The company is close to concluding an agreement with Indonesia Aerospace (IAe), which will manufacture the vertical and horizontal stabiliser and the empennage of the aircraft at its facilities in Bandung.

A commercial offer is on the table and being finalised, and a deal is expected to be signed on 21 July when officials from Indonesia's transport ministry visit Moscow, says Vladimir Prisyazhnyuk, president of Sukhoi Civil Aircraft.

"We started negotiations two years ago. We visited the production facilities in Indonesia to assess what they can do, we have seen their capabilities, and we are confident that they can meet our standards. The commercial offer is being assessed and we will finalise everything very shortly," he adds.

This move is partly aimed at deepening its roots in Indonesia, where the air transport market has been growing rapidly and the demand for regional aircraft is projected to increase as airports in Tier II and III cities are opened up.

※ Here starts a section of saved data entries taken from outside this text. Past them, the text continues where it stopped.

First-principles data

Calculations on the sodium arsenide (0001) surface (space group P6_3/mmc) (top layer Na, then NaAs, from the bulk band edges) with r²SCAN yield an electron affinity of 2.10 eV.

Calculations on the LiClO4·3H2O (11-20) surface (space group P6_3mc) (top layer a half layer of H, then a half layer of H and O, from the bulk band edges) with r2SCAN+rVV10 yield an ionization energy of 7.56 eV.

Simulation summary

trigonal CaH<sub>2</sub>O<sub>2</sub> [P-3m1, no. 164], +4.5% biaxial strain in the (0001) plane, other dimensions held by PBEsol+D3(BJ) → computed bandgap energy 3.70 eV
PbBr2 [Cmce], +1% biaxial strain in the (001) plane by rev-vdW-DF2 → computed bandgap energy 2.36 eV; vs measured: unstrained PbBr2 (Pnma): band gap 4.1 eV (8 K, two-photon excitation spectroscopy)
tetragonal Cs<sub>2</sub>HgO<sub>2</sub> [I4/mmm, no. 139], +2% biaxial strain in the (001) plane, other dimensions held by DFT-PBE → computed bandgap energy 2.07 eV
tetragonal Nb<sub>2</sub>CrFe [P4/mmm, no. 123] by DFT-PBE → computed bandgap energy 0.00 eV
tetragonal LuNi<sub>2</sub>Si<sub>2</sub> [I4/mmm, no. 139], -3% biaxial strain in the (001) plane by DFT-PBEsol → computed bandgap energy 0.00 eV
trigonal AuYSe<sub>2</sub> [P3m1, no. 156], on the lattice of AuBiSe2 by DFT-PBE → computed bandgap energy 0.00 eV
HfNi2Si2 [I4/mmm], +2.4% biaxial strain in the (001) plane by WC → computed bandgap energy 0.00 eV
W4Se7S, sheet by PBE0@PBE → computed bandgap energy 2.81 eV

NiAs-type BaO (P63/mmc), +1% biaxial strain in the (0001) plane by PBE (remark: doubtful) -> static dielectric constant κ 34; vs experiment: unstrained BaO (Fm-3m): static permittivity = 32.8
Ge2BiGaTe5 (P3m1), P3m1 order with 30% unlike pairs by rev-vdW-DF2 -> mean density of states in a window of roughly ±0.4 eV centred on E_F 0.344 states/eV per atom, energy measured from that of the P3m1 ordering with an unlike-pair fraction of 20% 0.624 meV/atom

Computed values

formula; symmetry; case; functional; remark; result; experiment
Ca3Ag3SbPAs; P-6; -0.5% biaxial strain in the (0001) plane; DFT-PBEsol; -; mean atomic volume 21.1 Å³/atom; -
ordered Si1.5Ge3.5C; Cm; -; PET-OMAD-S (machine-learned potential); -; "G_Hill 51.80 GPa; E_VRH 130.8 GPa; Poisson's ratio (Voigt–Reuss–Hill average) 0.263; calculated Vickers hardness (empirical relation) 7.823 GPa; polycrystalline longitudinal elastic wave velocity v_l 5.816 km s⁻¹; transverse acoustic velocity v_T in polycrystalline form 3.299 km s⁻¹"; -
TaHf3N4; R-3m; at 1.5 GPa; DFT (r2SCAN); -; mean atomic volume 11.3 Å³/atom; -
ordered Ga0.5Al0.5P; Pmc21; -; DFT-PBEsol; -; mean atomic volume 20.3 Å³/atom; -
V4AlS8; F-43m; +2.25% shear strain between [001] and [110]; DFT-PBE; -; "mean nearest-neighbor separation 2.291 angstrom; smallest first-neighbour distance of sulfur 2.268 angstrom; largest S–ligand distance in the first coordination shell 2.553 angstrom"; -
Hf2Ti2CrC5; R-3m; -; PET-OMat-S (machine-learned potential); -; mean atomic volume 10.8 Å³/atom; -
ordered Ca0.5Sr0.5HfO3; Amm2; -; MACE-MPA-0 (machine-learned potential); -; enthalpy of formation -3.48 eV per atom; -
ordered Sc0.5In0.5N; C2/m; +1.6% uniaxial strain along [001]; DFT-PBE; doubtful: the differences between the cells may be largely numerical noise or rounding; hole effective mass (harmonic mean over directions) 0.533 m_0; -
ordered Hf0.75Zr0.25; Pmm2; at 2 GPa; DFT-PBEsol; -; "N(E) within ~0.2 eV of E_F 0.817 states/eV per atom; ⟨v_F⟩ 3.275 10⁵ m/s"; -
Zn6S2Se3Te; Cm; -2.4% uniaxial strain along [010]; DFT-PBEsol; doubtful; hole effective mass (harmonic mean over directions) 0.460 m_0; -
NdFe3Ni2Zn; P63/mmc; -; DFT-PBE; -; "a 4.892 angstrom; unit cell dimension c 19.76 angstrom"; -
SnSiN2O; Cc; -; DFT-PBE; -; "G_Hill 49.40 GPa; E_VRH 121.2 GPa; Poisson's ratio (Voigt–Reuss–Hill average) 0.227; polycrystalline longitudinal elastic wave velocity v_l 5.808 km s⁻¹; transverse acoustic velocity v_T in polycrystalline form 3.452 km s⁻¹"; -
ordered Sn0.4Ge0.2Si0.4; Imm2; +2.4% uniaxial strain along [100], other dimensions held; DFT-PBEsol; -; computed E_gap 0.00 eV; -
TiGe; P63/mmc; -; DFT (r2SCAN); -; mean atomic volume 21.3 Å³/atom; -
Sn3SeTe2; C2/m; on the lattice of Ge3SeTe2; DFT (r2SCAN); -; N(E) within ~0.4 eV of E_F 0.156 states/eV per atom; -
ordered Zr0.5Ti0.5O2; Cmmm; -1.5% uniaxial strain along [001]; DFT (LDA); -; computed lowest direct band-gap energy E_dir 2.338 eV; unstrained Zr0.5Ti0.5O2 (alloy, Pbcn): band gap = 3.65 eV (diffuse reflectance at room temperature)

First-principles data

monoclinic Bi2CoHf2Ir in Pm was studied in r2SCAN shifted to the HSE06 gap, where its refractive index at 589 nm (along b) equals 4.98, its refractive index at 589 nm (at 20° from c) equals 4.99 and its refractive index at 589 nm (at 30° from a) equals 5.01.
Within r2SCAN shifted to the HSE06 gap, tetragonal Bi2ClHoO4 in P4/mmm is found to have a refractive index at 589 nm (across c) of 2.32 and a refractive index at 589 nm (along c) of 2.25.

tetragonal EuPtAgGe2 in I-4m2 | hybrid DFT (HSE06) (remark: not the ground state) | magnetic moment 1.43 μB/atom
tetragonal Rb2MnSnS4 in I-42m | N12 | magnetic moment 0.00 μB/atom
Ta2V2WFe in P4mm | PBEsol+SOC | magnetic moment 0.04 μB/atom
orthorhombic NiFe3 in Pmmm | DFT (r2SCAN) | magnetic moment 2.32 μB/atom
orthorhombic Co3NiCu2In2 in Fmmm | DFT (PBEsol) | magnetic moment 0.41 μB/atom
CoPt5Ni2 in I4/mmm | DFT (PBEsol) | magnetic moment 0.60 μB/atom
orthorhombic IrPt2Ni in Pmmm | DFT (LDA) | magnetic moment 0.00 μB/atom
tetragonal Fe2Ni3Pt in P4/mmm | rev-vdW-DF2 | magnetic moment 1.22 μB/atom
PrFe2 in Fd-3m | hybrid DFT (HSE06) (remark: doubtful: the run may have ended in a false, metastable or unconverged electronic or spin state) | magnetic moment 1.42 μB/atom
monoclinic Co3NCl2I in Pm | hybrid DFT (HSE06) | magnetic moment 0.71 μB/atom
rhombohedral Ti3Mg2 in R-3m, -2.4% biaxial strain parallel to (0001), zero out-of-plane strain | WC | magnetic moment 0.36 μB/atom
cubic Co2FeAl in Fm-3m, -1.2% [001] uniaxial strain | DFT (PBEsol) | magnetic moment 1.23 μB/atom [expt.: unstrained Co2FeAl (Heusler, Fm-3m): saturation moment per atom 1.24 μB]
cubic VPd3 in Pm-3m, +0.75% [111] uniaxial strain | HISS (remark: not the ground state; doubtful) | magnetic moment 0.79 μB/atom
ScRhNi2 in P4/mmm | GAM | magnetic moment 0.27 μB/atom
rhombohedral FeCo4 in R-3m | PBEsol+SOC | magnetic moment 1.80 μB/atom [expt.: Fe0.2Co0.8 (alloy): saturation moment per atom 1.95 μB]
hexagonal VWSe2Te2 in P-6m2 | vdW-DF-cx | magnetic moment 0.16 μB/atom
VAu2 in Cmcm | rev-vdW-DF2 | magnetic moment 0.00 μB/atom
trigonal vanadium ditelluride in P-3m1 | DFT (LDA) | magnetic moment 0.00 μB/atom
orthorhombic Zr6Cr3CuIr2 in Cmmm | DFT (r2SCAN) | magnetic moment 0.33 μB/atom
monoclinic K2GaCoO4 in Pm | DFT (r2SCAN) | magnetic moment 0.00 μB/atom
NiPt5Fe2 in I4/mmm | r²SCAN+rVV10 | magnetic moment 1.23 μB/atom
rhombohedral molybdenum trifluoride in R-3c | mBEEF (remark: not the ground state) | magnetic moment 0.75 μB/atom
tetragonal Ni8Ga in I4/mmm | DFT (PBEsol) | magnetic moment 0.34 μB/atom
orthorhombic Sc2Co2MnRuGe4 in C222 | SCAN (remark: not the ground state) | magnetic moment 0.40 μB/atom
rhombohedral CsRhF6 in R-3 | HISS | magnetic moment 0.25 μB/atom
monoclinic Ni2MnCu in C2/c | MVS (remark: not the ground state) | magnetic moment 1.27 μB/atom
tetragonal Cu2InCoSe4 in I-42m | hybrid DFT (HSE06) | magnetic moment 0.25 μB/atom
trigonal VReS3Te in P3m1, at the lattice parameters of MoReS3Te | r²SCAN+D3(BJ) | magnetic moment 0.21 μB/atom
tetragonal Ba3Ti2S6 in I4/mmm | optPBE-vdW | magnetic moment 0.07 μB/atom
cubic vanadium disulfide in Pa-3, at the lattice parameters of MnS2 | TM | magnetic moment 1.00 μB/atom
Ni2SiO4 in Fd-3m, +0.8% biaxial strain in the (110) plane | hybrid DFT (HSE06) | magnetic moment 0.57 μB/atom
half-Heusler ErPtBi, at the lattice parameters of ErPtSb | DFT (LDA) | magnetic moment 0.94 μB/atom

"Indonesia is an important market. There are 240 million people and 17 large islands that need air links. There is going to be an open skies agreement in Southeast Asia, and that will help with the growth of direct links and lead to more demand for regional aircraft. This is a great opportunity for us," says Prisyazhnyuk.

Indonesian airlines are among the biggest international customers for the Superjet, with Kartika Airlines ordering 30 and Sky Aviation ordering 12. The programme, however, suffered a setback when a SSJ100 crashed into a mountain just off Jakarta, the country's capital, on 9 May while on a demonstration flight. All 37 passengers and eight crew, mostly Indonesians, died in the incident.

There was some pressure on the Indonesian airlines from their government to review, and possibly even cancel their orders. Sukhoi officials, however, have moved fast to ease all concerns about the aircraft's capability.

"It was unfortunate and we have worked hard to ensure that the victim's families are compensated, and cooperated with the investigators in both Indonesia and Russia. We did not want this to happen, but it did and we are doing everything to make sure that we do the right thing. But it is also important to understand why the incident happened, and we have been talking to our customers about that," says Prisyazhnyuk.

"The final report is due around end of July or early August, and we do not want to pre-empt that. But based on what we know, we are almost 100% sure that there was no technical failure or malfunction. We are almost 100% sure that it was an operational issue that led to the incident."

The company remains in talks with potential customers in Asia, and hopes to conclude negotiations with two airlines in India, one in Pakistan and one more in Indonesia this year, he adds. It also plans to begin talks with Chinese carriers in the first quarter of 2013, he says.

"We have orders for 174 aircraft and there have been no cancellation from any of our customers. We are confident that the Superjet will become very popular in the market segment," he says.